Not much happens in the early chapters, especially to young Miss Lucy Snowe, so most of what we covered last night had to do with the friendship between 16-year-old Graham and strange little six-year-old Polly, Lucy Snow serving only as observer and narrator. Today, however, I am got past (there! that sounds 19th-century, doesn't it?) Lucy's time with Mrs. Bretton and her subsequent post with Miss Marchmont, and she is crossing the Channel, with no destination in mind beyond that of the boat that carries her. Suddenly, with no home and no definite prospects, she is full of life! Between Miss Marchmont and the Channel, there was London, where Lucy stayed only briefly but long enough, it seems, to thaw from her cold, buttoned-up former self:
"Having breakfasted, out I went. Elation and pleasure were in my heart: to walk alone in London seemed of itself an adventure. Presently I found myself in Paternoster-row [here a footnote at the bottom of the page reads: ‘The street in London, north of St. Paul's Cathedral, famous in CB's day for its publishers' and booksellers' shops. The Chapter Coffee House, where the Brontës usually stayed on their rare visits to London, was situated in this street.'] -- classic ground this. I entered a bookseller's shop, kept by one Jones; I bought a little book -- a piece of extravagance I could ill afford; but I thought I would one day give or send it to Mrs. Barrett. Mr. Jones, a dried-in man of business, stood behind his desk; he seemed one of the greatest, and I one of the happiest, of beings." - Charlotte Brontë, Villette
Naturally, I love it that Lucy's first day of adventure and excitement took her to a bookshop!

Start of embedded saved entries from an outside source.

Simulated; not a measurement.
{"formula": "MnPd4Sn", "space_group": "C2/m", "property": "Mössbauer parameters", "of": {"nucleus": "119Sn"}, "method": {"name": "r²SCAN", "program": "dft", "known_error": "In our tests its isomer shifts missed 27 measured ones by 0.12 mm/s on average, and its splittings were typically a quarter off, and too large for tin(II)."}, "notes": ["The parameters are for atoms at rest. Velocities are for the γ ray of 23.87 keV. The splitting has the sign of eQVzz, for the excited level's tabulated quadrupole moment Q of −132 mb (Stone, IAEA, INDC(NDS)-0833, 2021).", "The hyperfine field rests on the calculated magnetic order, leaves out its orbital and dipolar parts, and isn't given as a value. At Sb in Pd₂MnSb it was 15% too large (Phys. Rev. C 13, OSTI 7362589).", "The isomer shift is against CaSnO₃ or SnO₂, from the density at the nucleus by a straight line that is fitted to the measured shifts of 27 sites. How well it ranks similar crystals hasn't been tested.", "Spin–orbit coupling is left out, which can move the gradients at and beside Sn. In our tests it moved some heavy elements' by next to nothing, and Bi's in Bi₂Se₃ by over half.", "The gradients are those of the magnetic state, whose order, uneven filling of the orbitals or slight distortion can give a site a gradient or an asymmetry that the structure's symmetry forbids.", "The remaining notes are on the crystal's structure and ground state.", "r²SCAN can give a metal moments that are too large, or that the real one lacks, and can choose the wrong order."], "caution": "The crystal's structure or ground state is in some doubt; see the notes after the results.", "structure": {"cell": {"a": 4.704, "b": 8.752, "c": 4.705, "beta": 102.97}, "sites": [["Mn", "2a", 0, 0, 0], ["Pd", "4g", 0, 0.3377, 0], ["Pd", "4h", 0, 0.1607, 0.5], ["Sn", "2d", 0, 0.5, 0.5]], "relaxed_in": "r²SCAN", "starting_structure": "a calculated one from the Alexandria database"}, "values": {"sites": {"Sn": {"isomer_shift_mm_per_s": 1.42, "quadrupole_splitting_mm_per_s": 0.32, "Vzz_1e21_V_per_m2": -3.48, "asymmetry": 0.78, "Vzz_axis": "at 40° to its shortest bond (to Pd)", "contact_hyperfine_field_T": null}}}, "ground_state": {"method": "r²SCAN", "program": "dft", "energy_above_hull_meV_per_atom": 50, "magnetic_order": "antiferromagnetic"}, "notes_on_the_results": {"notes": ["At Sn the calculation gives a contact hyperfine field of size 8.1 T.", "By Löwdin's projections, Sn's valence shell holds 1.34 s and 2.86 p electrons, of which the p orbital along the axis of Vzz holds 0.97 electrons, and the two across it 0.94 each on average. These counts move charge from anions to cations, so they compare only between sites with like neighbours, and to about 0.03 electron. In our tests an imbalance of under 0.2 electron followed the gradient poorly. In a few test crystals an s electron was worth about +3.6 mm/s of shift, and a p electron −0.4.", "The remaining notes are on the crystal's structure and ground state.", "In its magnetic order, a distortion strains the crystal by up to 0.5%, which is averaged out in the structure that is given."]}, "run_times": {"this_property": ["r²SCAN single point with electric field gradients, 2 runs (12 atoms, spin-polarised): 92 s (486 k-points) and 3.4 min (1,040 k-points) on 16 vCPUs (AMD EPYC).", "r²SCAN single point (12 atoms, 486 k-points, spin-polarised): 2.5 min on 16 vCPUs (AMD EPYC).", "Together these used 2.0 vCPU-hours."]}}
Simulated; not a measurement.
{"formula": "Na3P11", "space_group": "Pbcn", "property": "effective masses", "method": {"name": "r²SCAN without spin–orbit coupling or phonons, as the bare bands' conductivity masses, averaged over each edge's carriers at 300 K", "program": "The DFT code and BoltzTraP2 26.3.1", "known_error": "We have no test on bands as narrow as its holes', whose masses depend strongly on the functional, and whose real carriers often hop as small polarons, while in our tests the electrons' masses of 12 semiconductors were 8% off HSE06's."}, "notes": ["A carrier's mass is the harmonic mean over directions.", "The distance to the next band is the least at one k-point, among the states within 0.1 eV of the edge.", "The remaining notes are on the crystal's structure and ground state.", "The gap in r²SCAN is typically 20 to 30% too narrow, by our tests."], "structure": {"cell": {"a": 9.825, "b": 12.469, "c": 10.493}, "sites": [["Na", "4c", 0, 0.2469, 0.25], ["Na", "8d", 0.2429, 0.4955, 0.5781], ["P", "4c", 0, 0.0047, 0.25], ["P", "8d", 0.019, 0.3537, 0.507], ["P", "8d", 0.0856, 0.1111, 0.8819], ["P", "8d", 0.0882, 0.3861, 0.8156], ["P", "8d", 0.1005, 0.2003, 0.5664], ["P", "8d", 0.1924, 0.2321, 0.7598]], "relaxed_in": "r²SCAN", "starting_structure": "a measured one from the Crystallography Open Database"}, "values": {"electron_mass_mₑ": 2.0, "electron_masses_by_direction_mₑ": {"along c": 1.8, "along b": 1.9, "along a": 2.5}, "electron_density_of_states_mass_mₑ": 2.1, "effective_density_of_conduction_states_at_300_K_per_cm3": 7.8e+19, "conduction_bottom_at": "Γ", "distance_to_the_next_conduction_band_eV": 0.0, "hole_mass_mₑ": 4.6, "hole_masses_by_direction_mₑ": {"along c": 2.9, "along b": 5.8, "along a": 7.1}, "hole_density_of_states_mass_mₑ": 5.1, "effective_density_of_valence_states_at_300_K_per_cm3": 2.9e+20, "valence_top_at": "Γ", "distance_to_the_next_valence_band_eV": 0.0}, "ground_state": {"method": "r²SCAN", "program": "dft", "energy_above_hull_meV_per_atom": 0, "magnetic_order": "none"}, "run_times": {"this_property": ["r²SCAN single point with band energies, 6 runs (56 atoms, 8 k-points): from 21 s (bands at 16 k-points) to 2.8 min (bands at 320 k-points) on 16 vCPUs (AMD EPYC), summing to 9.8 min.", "BoltzTraP2, band interpolation and Boltzmann transport (56 atoms, 18 bands, 395 irreducible k-points): 8 s on 4 vCPUs (AMD EPYC).", "Together these used 2.6 vCPU-hours."]}}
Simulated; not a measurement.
{"formula": "TlBiMg2O6", "space_group": "R3", "property": "spin–orbit splittings at the band edges", "method": {"name": "r²SCAN with spin–orbit coupling", "program": "dft", "known_error": "In our tests on 11 semiconductors with no atom heavier than tellurium, r²SCAN's split-off energies were typically 5% under the measured ones (in Carrier and Wei, arXiv:cond-mat/0403409), while its gaps are usually too narrow, and its spin splittings have had only one test against measurement (Sakano et al., arXiv:1205.3005)."}, "notes": ["The bands, and so the gap, were made self-consistent with spin–orbit coupling, with no atom moved.", "Coordinates of k are in the reciprocal axes of the conventional cell.", "The remaining notes are on the crystal's structure and ground state.", "The gap in r²SCAN is typically 20 to 30% too narrow, by our tests."], "structure": {"cell": {"a": 5.401, "c": 14.38}, "sites": [["Tl", "3a", 0, 0, 0], ["Bi", "3a", 0, 0, 0.486], ["Mg", "3a", 0, 0, 0.2769], ["Mg", "3a", 0, 0, 0.7823], ["O", "9b", 0.0089, 0.6966, 0.878], ["O", "9b", 0.0278, 0.3951, 0.0485]], "relaxed_in": "r²SCAN", "starting_structure": "a calculated one from the Alexandria database"}, "values": {"r²SCAN_gap_without_the_coupling_eV": 1.21, "r²SCAN_gap_with_the_coupling_eV": 1.21, "valence_top_at": "near k = (0, 0, 0.5)", "conduction_bottom_at": "Γ", "valence_spin_splitting_meV": 7, "conduction_spin_splitting_meV": 0, "conduction_spin_splitting_coefficient_α_eV_Å": "under 0.05"}, "ground_state": {"method": "r²SCAN", "program": "dft", "energy_above_hull_meV_per_atom": 0, "magnetic_order": "none"}, "notes_on_the_results": {"notes": ["Without the coupling, neither edge is a threefold level that lies clear of the other bands, so no split-off energy is given.", "Spins at the valence edge: the band's two branches lie 6.6 meV apart. The edge is a valley away from the k-points at which time reversal makes them meet, so it has no linear coefficient. Of such points the band comes nearest to the edge at Γ, 49 meV lower, near which its branches part by 2αk, with α of 0.38 eV Å along [0 0 1] and next to nothing across it.", "Spins at the conduction edge: the band's two branches lie within 1 meV of each other. Near Γ they have no splitting that is linear in k, or one with a coefficient under 0.05 eV Å. The fit gives about 0.036, which is too small to be resolved here."]}, "run_times": {"this_property": ["r²SCAN+SOC single point with band energies (10 atoms, 98 k-points, with a search for the band edges over many further k-points): 8 s on 16 vCPUs (AMD EPYC)."]}}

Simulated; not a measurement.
{"formula": "Ti4In3Ga", "space_group": "P4/mmm", "property": "magnetic moments under pressure", "method": {"name": "r²SCAN, from cells of slightly less and more volume with the shape and atoms relaxed, at 0 K", "program": "dft", "known_error": "In our tests of r²SCAN on three strongly magnetic metals, the net moment's fall with pressure was within 12% of the measured one in two of them, but three times too small in YFe₂, and in 29 crystals whose d ln m/d ln V was 1 or more, another meta-GGA found no magnetic order in half, and typically differed by a factor of two in the rest."}, "caution": "The crystal's structure or ground state is in some doubt; see the notes after the results.", "values": {"log_moment_slope_with_log_volume": 2.74, "hydrostatic_bulk_modulus_GPa": 103}, "structure": {"cell": {"a": 2.937, "c": 16.887}, "sites": [["Ti", "2g", 0, 0, 0.13], ["Ti", "2g", 0, 0, 0.3916], ["In", "1c", 0.5, 0.5, 0], ["In", "2h", 0.5, 0.5, 0.2606], ["Ga", "1d", 0.5, 0.5, 0.5]], "relaxed_in": "r²SCAN", "starting_structure": "a calculated one from the Alexandria database"}, "ground_state": {"method": "r²SCAN", "program": "dft", "energy_above_hull_meV_per_atom": 18, "magnetic_order": "antiferromagnetic"}, "notes_on_the_results": {"notes": ["With 2% less and more volume (steps of 0.02 in ln V), and the shape and atoms relaxed, in the same magnetic order, the pressure changes by +2.14 and −1.97 GPa, which is a bulk modulus of 103 GPa. Each 1% of volume changes a by 0.31% and c by 0.38%.", "The integral of the spin density's size, which is 0.29 μB per atom, changes by −5.74% when squeezed and by +5.22% when stretched, so d ln m/d ln V is 2.74.", "The remaining notes are on the crystal's structure and ground state.", "Only some starts reach its moments, and DFT often gives such a metal moments that the real one lacks, so this one's may not be real.", "In its magnetic order, a distortion strains the crystal by up to 0.5%, which is averaged out in the structure that is given."]}, "run_times": {"this_property": ["r²SCAN relaxation in a fixed cell, 8 runs (16 atoms, 288 k-points, spin-polarised): from 29 s (1 step) to 70 s (3 steps) on 16 vCPUs (AMD EPYC), summing to 5.5 min."]}}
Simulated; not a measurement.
{"formula": "Ca7Ge2NbN9", "space_group": "P2_1/m", "property": "refractive index and optical absorption", "method": {"name": "r²SCAN by independent particles, moved to HSE06's gap, without excitons, local fields, phonons or spin–orbit coupling", "program": "dft", "known_error": "In our tests on 54 crystals with direct gaps over 1.2 eV, it missed the refractive index measured below the gap by 3% on average, while Abbe numbers were about a quarter too high, and absorption near the edge was often only half the measured."}, "notes": ["The onsets share the error of HSE06's gap. In our tests on 150 semiconductors to which it gave 1 to 4 eV, HSE06 missed the measured gap by 0.3 eV on average, and was up to about 1 eV too narrow in ionic ones.", "The remaining notes are on the crystal's structure and ground state.", "The gap in r²SCAN is typically 20 to 30% too narrow, by our tests."], "values": {"refractive_index_at_long_wavelengths": 2.3, "electronic_permittivity": 5.31, "refractive_index_at_589_nm": 2.41, "refractive_index_at_589_nm_by_polarisation": {"at 27° from c": 2.36, "at 24° from a": 2.43, "along b": 2.45}, "birefringence_at_long_wavelengths": 0.063, "birefringence_at_589_nm": 0.092, "abbe_number": 16, "onset_of_direct_absorption_at_1_per_μm_eV": 3.4, "onset_above_band_gap_eV": 0.02, "onset_of_direct_absorption_at_10_per_μm_eV": 4.02, "direct_absorption_at_589_nm_per_μm": 0, "efficiency_of_an_ideal_solar_cell_0.5_μm_thick_by_direct_absorption_percent": 1.6}, "structure": {"cell": {"a": 6.064, "b": 10.076, "c": 9.06, "beta": 92.86}, "sites": [["Ca", "2e", 0.0869, 0.25, 0.2006], ["Ca", "4f", 0.0687, 0.5767, 0.1701], ["Ca", "4f", 0.2482, 0.0769, 0.5063], ["Ca", "4f", 0.4288, 0.5602, 0.835], ["Ge", "2e", 0.3202, 0.25, 0.945], ["Ge", "2e", 0.5445, 0.25, 0.7211], ["Nb", "2e", 0.7219, 0.25, 0.4355], ["N", "2e", 0.2301, 0.25, 0.7361], ["N", "2e", 0.4444, 0.25, 0.3316], ["N", "2e", 0.6371, 0.25, 0.9274], ["N", "4f", 0.117, 0.6011, 0.6575], ["N", "4f", 0.2275, 0.0926, 0.0246], ["N", "4f", 0.36, 0.6042, 0.3747]], "relaxed_in": "r²SCAN", "starting_structure": "a guess, made by putting other elements into another crystal's structure, and relaxing or resizing it with learned potentials"}, "ground_state": {"method": "r²SCAN", "program": "dft", "energy_above_hull_meV_per_atom": 0, "magnetic_order": "none"}, "notes_on_the_results": {"notes": ["Every transition is moved up by 0.75 eV, which makes the least direct gap 3.39 eV, as in HSE06. That is also its band gap, to within 0.02 eV.", "The transition across r²SCAN's least direct gap, at Γ, is allowed: its Kane energy 2|p|²/m is 1.20 eV, as a mean over polarisations.", "Some polarisation reaches 1 per μm at 3.39 eV, and at 3.96 eV all of them do, a spread of 0.56 eV. The first polarisation lies along b and the last at 46° from a, 90° apart.", "Up to 10 eV, the mean ε₂, smoothed by 0.1 eV, has peaks of 6.1 at 4.9 eV and 6.1 at 7.5 eV."]}, "run_times": {"this_property": ["HSE06 single point with band energies (38 atoms, 20 k-points, bands at 7 k-points): 44 s on 32 vCPUs (AMD EPYC).", "r²SCAN single point with independent-particle optics (38 atoms, 36 k-points, 18-point k-mesh for the optics, 353 bands, k·p interpolation between the k-points): 62 s on 16 vCPUs (AMD EPYC).", "r²SCAN single point with independent-particle optics (38 atoms, 36 k-points, 1 k-point for the optics, 141 empty bands): 29 s on 16 vCPUs (AMD EPYC).", "Together these used 48 vCPU-minutes."]}}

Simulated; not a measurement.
{"formula": "OsB2", "space_group": "Pmmn", "property": "the elastic constants, and the bulk, shear and Young's moduli", "method": {"name": "small strains, starting from the crystal as relaxed in MS2", "program": "VASP 6.6.1", "run_in": "MS2", "as_run": ["VASP strained the relaxed crystal, in MS2."], "in_general": "The cell is strained slightly along each independent direction, its atoms are relaxed, and the elastic constants are read from the stresses, in the ground state's own method and magnetic order. The moduli are Hill's means for a dense polycrystal at 0 K. They say how a perfect crystal gives at first, and nothing of when it yields or breaks. Our DFT code, VASP or ABINIT gives the forces and stresses, and our own scripts fit the constants to them. Outside our DFT code they also relax the atoms, and they correct VASP's stress for its cutoff."}, "notes": ["VASP strained the relaxed crystal, in MS2."], "structure": {"origin_choice": 2, "cell": {"a": 2.85, "b": 4.649, "c": 4.08}, "sites": [["Os", "2a", 0.25, 0.25, 0.1517], ["B", "4e", 0.25, 0.0578, 0.6352]], "relaxed_in": "MS2", "starting_structure": "a measured one from the Crystallography Open Database"}, "values": {"bulk_modulus_in_GPa": 336, "shear_modulus_in_GPa": 186, "Young's_modulus_in_GPa": 472}, "notes_on_the_results": {"notes": ["Elastic constants in GPa (atoms relaxed under strains of about 2%, x along a and y in the plane of a and b): C₁₁ = 594, C₁₂ = 187, C₁₃ = 130, C₂₂ = 618, C₂₃ = 191, C₃₃ = 816, C₄₄ = 212, C₅₅ = 86.4, C₆₆ = 207.", "A polycrystal, by Hill's mean: bulk modulus 336 GPa, shear modulus 186 GPa, Young's modulus 472 GPa, Poisson's ratio 0.27."]}, "run_times": {"this_calculation": ["The learned potential PET-OMat, finite-difference Hessian to precondition DFT's relaxation, 6 runs (6 atoms): 11 to 12 s each on 4 vCPUs (AMD EPYC), summing to 68 s.", "VASP, MS2 relaxation in a fixed cell for the elastic constants, 6 runs (6 atoms, 6,120 k-points): from 10 min (3 steps) to 30 min (5 steps) on 32 vCPUs (AMD EPYC), summing to 98 min.", "Together these used 52 vCPU-hours."]}}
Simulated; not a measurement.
{"formula": "Ca2Pd7GaP3", "space_group": "I-4m2", "property": "electric field gradients and quadrupole couplings", "method": {"name": "r²SCAN", "program": "dft", "known_error": "In our tests on 74 crystals, 83 quadrupole couplings of various elements lay typically 10% from the measured ones, and within 25% four times in five, though small ones can be far off."}, "notes": ["The gradients are for atoms at rest. Vzz is the tensor's principal value of largest size. A coupling is the size of eQVzz/h, for the isotope's tabulated quadrupole moment Q (Stone, IAEA, INDC(NDS)-0833, 2021). A site's number counts its element's sites in the structure's order."], "caution": "Some of these results are doubtful; see the notes after them.", "values": {"sites": {"Ca": {"Vzz_1e21_V_per_m2": 0.8, "asymmetry": 0.44, "isotope": "43Ca", "quadrupole_coupling_size_MHz": 0.79, "highest_NQR_line_MHz": 0.166}, "Pd1": {"Vzz_1e21_V_per_m2": null}, "Pd2": {"Vzz_1e21_V_per_m2": null}, "Pd3": {"Vzz_1e21_V_per_m2": null}, "Pd4": {"Vzz_1e21_V_per_m2": null}, "Ga": {"Vzz_1e21_V_per_m2": 0.01}, "P1": {"Vzz_1e21_V_per_m2": 3.05, "asymmetry": 0.0}, "P2": {"Vzz_1e21_V_per_m2": 0.35, "asymmetry": 0.36}}}, "structure": {"cell": {"a": 4.093, "c": 26.022}, "sites": [["Ca", "4e", 0, 0, 0.3363], ["Pd", "2a", 0, 0, 0], ["Pd", "4e", 0, 0, 0.2092], ["Pd", "4f", 0, 0.5, 0.0697], ["Pd", "4f", 0, 0.5, 0.5714], ["Ga", "2b", 0, 0, 0.5], ["P", "2c", 0, 0.5, 0.25], ["P", "4e", 0, 0, 0.1198]], "relaxed_in": "r²SCAN", "starting_structure": "a calculated one, made by putting other elements into a structure from the Materials Project or the Crystallography Open Database and relaxing it with the learned potential PET-OMat"}, "ground_state": {"method": "r²SCAN", "program": "dft", "energy_above_hull_meV_per_atom": 0, "magnetic_order": "none"}, "notes_on_the_results": {"notes": ["In 10²¹ V/m², Vzz comes out as −1.54 (asymmetry 0.00) at Pd1, +12.0 (asymmetry 0.65) at Pd2, −4.09 (asymmetry 0.23) at Pd3 and −4.08 (asymmetry 0.70) at Pd4. That isn't given as a value, since it's what is left of large parts that cancel, on which our codes have disagreed.", "At Ga, a coarser mesh of k-points changes the gradient by 296%.", "By Löwdin's projections, Ga's p orbital along the axis of Vzz holds 0.71 electrons, and the two across it 0.71 each on average. These counts move charge from anions to cations, so they compare only between sites with like neighbours, and to about 0.03 electron. In our tests an imbalance of under 0.2 electron followed the gradient poorly.", "At Ca, P1 and P2, a coarser mesh of k-points may change the gradient by up to a quarter, or by 0.04 × 10²¹ V/m² where it is small.", "At Ga the asymmetry comes out as 0.00, with Vzz along c, and 69Ga's coupling and highest NQR line as 0.024 and 0.012 MHz. Only Vzz is given as a value, and it shows only that the gradient is near zero, since in a metal so small a one may be mostly the k-mesh's noise."]}, "run_times": {"this_property": ["r²SCAN single point with electric field gradients (13 atoms, 1,024 k-points): 25 s on 16 vCPUs (AMD EPYC).", "r²SCAN single point with electric field gradients (13 atoms, 400 k-points): 47 s on 4 vCPUs (AMD EPYC).", "r²SCAN single point (13 atoms, 400 k-points): 60 s on 4 vCPUs (AMD EPYC).", "Together these used 14 vCPU-minutes."]}}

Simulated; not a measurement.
{"formula": "NaAg2SbCl6", "space_group": "R3", "property": "band gap", "method": {"name": "HSE06, without phonons or spin–orbit coupling, but for the values that name the coupling", "program": "dft"}, "notes": ["The change that spin–orbit coupling makes to the gap is from HSE06 made self-consistent with it.", "Coordinates of k are in the reciprocal axes of the conventional cell."], "values": {"band_gap_eV": 4.08, "gap_type": "indirect", "valence_top_at": "zone-boundary point k = (0.5, 0, 0.5)", "conduction_bottom_at": "zone-boundary point k = (0, 0, 1.5)", "least_direct_gap_eV": 4.21, "least_direct_gap_at": "zone-boundary point k = (0, 0, 1.5)", "band_gap_with_spin_orbit_eV": 3.92, "least_direct_gap_with_spin_orbit_eV": 4.02}, "structure": {"cell": {"a": 6.924, "c": 18.053}, "sites": [["Na", "3a", 0, 0, 0], ["Ag", "3a", 0, 0, 0.2024], ["Ag", "3a", 0, 0, 0.7178], ["Sb", "3a", 0, 0, 0.5088], ["Cl", "9b", 0.0109, 0.6953, 0.0993], ["Cl", "9b", 0.0376, 0.3667, 0.265]], "relaxed_in": "r²SCAN+rVV10", "starting_structure": "a calculated one from the Alexandria database"}, "ground_state": {"method": "r²SCAN+rVV10", "program": "dft", "energy_above_hull_meV_per_atom": 37, "band_gap_eV": 3.26, "band_gap_with_spin_orbit_eV": 3.06, "magnetic_order": "none"}, "notes_on_the_results": {"on_the_method": {"known_error": "In our tests on ten ionic halides to which it gave 4 to 6 eV, HSE06 was 1.1 to 2.6 eV narrower than the measured band gap."}}, "run_times": {"this_property": ["HSE06 single point with band energies, 2 runs (10 atoms): 19 s (16 k-points, bands at 3 k-points) and 36 s (25 k-points, bands at 5 k-points) on 16 vCPUs (Intel Xeon).", "HSE06+SOC single point with band energies (10 atoms, 16 k-points, bands at 3 k-points): 2.7 min on 16 vCPUs (Intel Xeon).", "Together these used 58 vCPU-minutes."]}}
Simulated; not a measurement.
{"formula": "Si", "space_group": "Ia-3", "property": "surface energy and work function", "of": {"face": "(1 0 0)", "termination": "Si, with Si at 1.34 Å beneath it as cut"}, "method": {"name": "r²SCAN on a slab", "program": "dft", "known_error": "In our r²SCAN tests, work functions were 0.2 eV too low on average and up to 0.7 (37 faces of 16 crystals), and five elements' mean surface energies within 21% of measurement; compounds' are untested."}, "notes": ["The surface stress is rough: in our test on one face of a metal, it went from 0.8 to 1.9 N/m with the mesh and the thickness.", "The cut breaks 9.1 Si–Si (2.39 Å) bonds per nm², for the two new faces together.", "The slab is bare and stoichiometric. A learned potential (PET-OMat) chose its cut and starting positions, from which r²SCAN relaxed it. A reconstruction may have been missed, and no other thickness was tried."], "caution": "The crystal's structure or ground state is in some doubt; see the notes after the results.", "structure": {"cell": {"a": 6.647}, "sites": [["Si", "16c", 0.1007, 0.1007, 0.1007]], "relaxed_in": "r²SCAN", "starting_structure": "a calculated one from the Materials Project", "slab": {"atoms": 32, "thickness_A": 13.3, "surface_cell": {"a": 6.65, "b": 6.65, "gamma": 90.0}}}, "values": {"surface_energy_J_per_m2": 1.34, "work_function_eV": 4.98, "tensile_surface_stress_averaged_over_directions_N_per_m": -0.2, "outer_atoms_move_out_from_slab_middle_A": {"Si": {"least": -0.82, "greatest": 0.28}}}, "measured": ["Measured on Si (diamond, Fd-3m): surface energy 1.36 J/m² (single crystal, (100) face).", "Measured on Si (Fd-3m): work function 4.85 eV (single crystal, (100) face, n-type).", "Measured on Si (Fd-3m): work function 4.6 eV (single crystal, (100) face, n-type, low temperature, flat band, photoemission)."], "ground_state": {"method": "r²SCAN", "program": "dft", "energy_above_hull_meV_per_atom": 186, "magnetic_order": "none"}, "notes_on_the_results": {"notes": ["The remaining notes are on the crystal's structure and ground state.", "Another structure of this formula, a measured one (COD 4104917) in space group Fd-3m, lies 186 meV per atom below the crystal.", "The ground state's bands, in r²SCAN, touch or overlap only slightly, and that functional can close a real gap."]}, "run_times": {"this_property": ["The learned potential PET-OMat, first guess at the structure, which DFT may not use (8 atoms): 8 s on 4 vCPUs (AMD EPYC).", "The learned potential PET-OMat, screening and relaxations of candidate slabs, 3 runs (at most 112 atoms): from 61 s (1 face) to 3.4 min (8 faces) on 16 vCPUs, summing to 5.8 min.", "r²SCAN relaxation in a fixed cell, 5 runs (cell with vacuum): from 21 s (24 atoms, 49 k-points, 6 steps) to 32 s (24 atoms, 49 k-points, 12 steps) on 16 vCPUs (AMD EPYC), summing to 2.2 min.", "r²SCAN single point, 5 runs (cell with vacuum): from 16 s (24 atoms, 100 k-points) to 30 s (32 atoms, 60 k-points) on 16 vCPUs (AMD EPYC), summing to 2.0 min.", "r²SCAN single point, 3 runs (8 atoms): from 33 s (1,400 k-points) to 40 s (1,440 k-points) on 4 vCPUs (AMD EPYC), summing to 1.8 min.", "r²SCAN single point with band energies (32 atoms, 60 k-points, bands at 22 k-points, cell with vacuum): 48 s on 16 vCPUs (AMD EPYC).", "Together these used 3.0 vCPU-hours.", "These runs were for 5 cuts of its faces together."]}}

Here at home, we have breakfasted, talked to a friend in Florida, dusted and vacuumed, put laundry in process, and I have homemade applesauce simmering in a double-boiler. There is music on the radio. Sarah is on the porch, watching for squirrels. (If her friend Kona comes visiting, I'll go outdoors with them and supervise a play-time.) We're all enjoying our day at home.
I do need to get out to the garden yet this afternoon to plant chard seeds, my variation (it will be experimental) on the early winter planting of spinach recommended to me by a friend for an early spring crop. -- I forgot to say that there is snow on the ground! Just enough to make the deer-hunters happy, I'm sure, and to lighten the atmospheric effects of a cold, damp, cloudy day, not too much to prevent my planting.